|WELLS, SCOTT - North Carolina State University|
|REBERG-HORTON, CHRIS - North Carolina State University|
Submitted to: Weed Science
Publication Type: Peer Reviewed Journal
Publication Acceptance Date: 1/26/2014
Publication Date: 2/1/2014
Citation: Wells, S., Reberg-Horton, C., Mirsky, S.B. 2014. Cultural strategies for managing weeds and soil moisture in cover crop-based no-till soybean production. Weed Science. 62(3):501-511. DOI: 10.1614/WS-D-13-00142.1.
Interpretive Summary: A cover crop-based organic rotational no-till soybean production system combines the soil conservation practices associated with conventional no-till with the soil building practices associated with organic crop production. This crop production system relies on growing high levels of cover crop biomass for weed suppression. However, weed control can still be inconsistent and high levels of cover crop biomass can reduce soil water needed for soybean production. Therefore, we tested how crop row spacing and timing of planting affect weed suppression and soil water availability, respectively, in cover crop-based organic rotational no-till soybean production. The high levels of cover crop biomass provided excellent weed control, however, narrowing row spacing did increase overall weed control. Furthermore, 38 cm row spacing had the highest yields compared to 17 cm and 76 cm.
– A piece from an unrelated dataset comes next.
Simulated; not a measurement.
{"formula": "Pt3Sn2Ge2", "space_group": "C2/m", "property": "Mössbauer parameters", "of": {"nucleus": "119Sn"}, "method": {"name": "r²SCAN", "program": "dft", "known_error": "In our tests its isomer shifts missed 27 measured ones by 0.12 mm/s on average, and its splittings were typically a quarter off, and too large for tin(II)."}, "notes": ["The parameters are for atoms at rest. Velocities are for the γ ray of 23.87 keV. The splitting has the sign of eQVzz, for the excited level's tabulated quadrupole moment Q of −132 mb (Stone, IAEA, INDC(NDS)-0833, 2021).", "The isomer shift is against CaSnO₃ or SnO₂, from the density at the nucleus by a straight line that is fitted to the measured shifts of 27 sites. How well it ranks similar crystals hasn't been tested.", "Spin–orbit coupling is left out, which can move the gradients at and beside Pt and Sn. In our tests it moved some heavy elements' by next to nothing, and Bi's in Bi₂Se₃ by over half."], "values": {"sites": {"Sn": {"isomer_shift_mm_per_s": 2.07, "quadrupole_splitting_mm_per_s": 0.72, "Vzz_1e21_V_per_m2": -8.43, "asymmetry": 0.41, "Vzz_axis": "at 47° to its shortest bond (to Pt)"}}}, "structure": {"cell": {"a": 12.631, "b": 3.913, "c": 6.377, "beta": 117.51}, "sites": [["Pt", "2a", 0, 0, 0], ["Pt", "4i", 0.2489, 0, 0.2205], ["Sn", "4i", 0.1179, 0, 0.4864], ["Ge", "4i", 0.3816, 0, 0.0364]], "relaxed_in": "r²SCAN", "starting_structure": "a calculated one from the Alexandria database"}, "ground_state": {"method": "r²SCAN", "program": "dft", "energy_above_hull_meV_per_atom": 63, "magnetic_order": "none"}, "notes_on_the_results": {"notes": ["By Löwdin's projections, Sn's valence shell holds 1.54 s and 2.47 p electrons, of which the p orbital along the axis of Vzz holds 0.88 electrons, and the two across it 0.79 each on average. These counts move charge from anions to cations, so they compare only between sites with like neighbours, and to about 0.03 electron. In our tests an imbalance of under 0.2 electron followed the gradient poorly. In a few test crystals an s electron was worth about +3.6 mm/s of shift, and a p electron −0.4."]}, "run_times": {"this_property": ["r²SCAN single point with electric field gradients, 2 runs (7 atoms): 12 s (1,536 k-points) and 33 s (3,000 k-points) on 16 vCPUs (AMD EPYC).", "r²SCAN single point (7 atoms, 648 k-points): 13 s on 16 vCPUs (AMD EPYC).", "Together these used 15 vCPU-minutes."]}}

The presence of a cover crop can greatly increase soil water content throughout the growing season when there is adequate rainfall after cover crop termination. However, delaying soybean planting after cover crop termination will only influence subsequent crop performance on dry production years where killing the cover crop is synchronized with a rain event. This work will be included in organic production guides and used by farmers as a decision tool for how and when to plant soybean in high biomass cover crops.
Technical Abstract: A four site-year study was conducted in North Carolina to evaluate the effects of soybean planting timing and row spacing on soil moisture, weed pressure, soybean lodging and yield in a cover crop-based soybean production system. Soybean planting timing included roll-kill and soybean planting occurring on the same day, and roll-kill with approximately a two-week delay prior to planting. Soybean row spacings included 76, 38, and 17 cm and all treatments included a weedy check and weed-free treatment. Rye biomass production was excellent across all four site-years, averaging above 10,000 kg ha-1 dry matter. The high rye biomass production resulted in excellent weed control. Despite the great weed control, weed coverage was higher in the 76 cm row-space treatment when compared to both the 17 cm and 38 cm row spacing in two of the four site-years. Row spacing also influenced soybean yield; the 38 cm spacing out-yielded the 17 cm and the 76 cm spacing by 3.2% and 12.7% respectively. Soil volumetric water content (VWC) was higher in the cereal rye mulch treatments compared to the no rye checks. Furthermore, delaying soybean planting lowered soil water evaporation. However, the increased soil VWC in the rolled-rye treatment did not translate into increased soybean yield. Soybean lodging is a potential consequence of no-till planting of soybeans in high residue mulches, and of the 3 row spacings, the 17 cm spacing exhibited the greatest incidence of lodging. These results demonstrate the flexibility and potential risk organic no-till soybean producers face when planting organic soybeans post roll-kill. Furthermore, the rolled-rye treatment exhibited significant (p < 0.01) increases in soil VWC when compared to the no-rye treatment at Goldsboro, Kinston, and Salisbury (2012) with 27.4%, 13.4%, and 29.7%, respectively.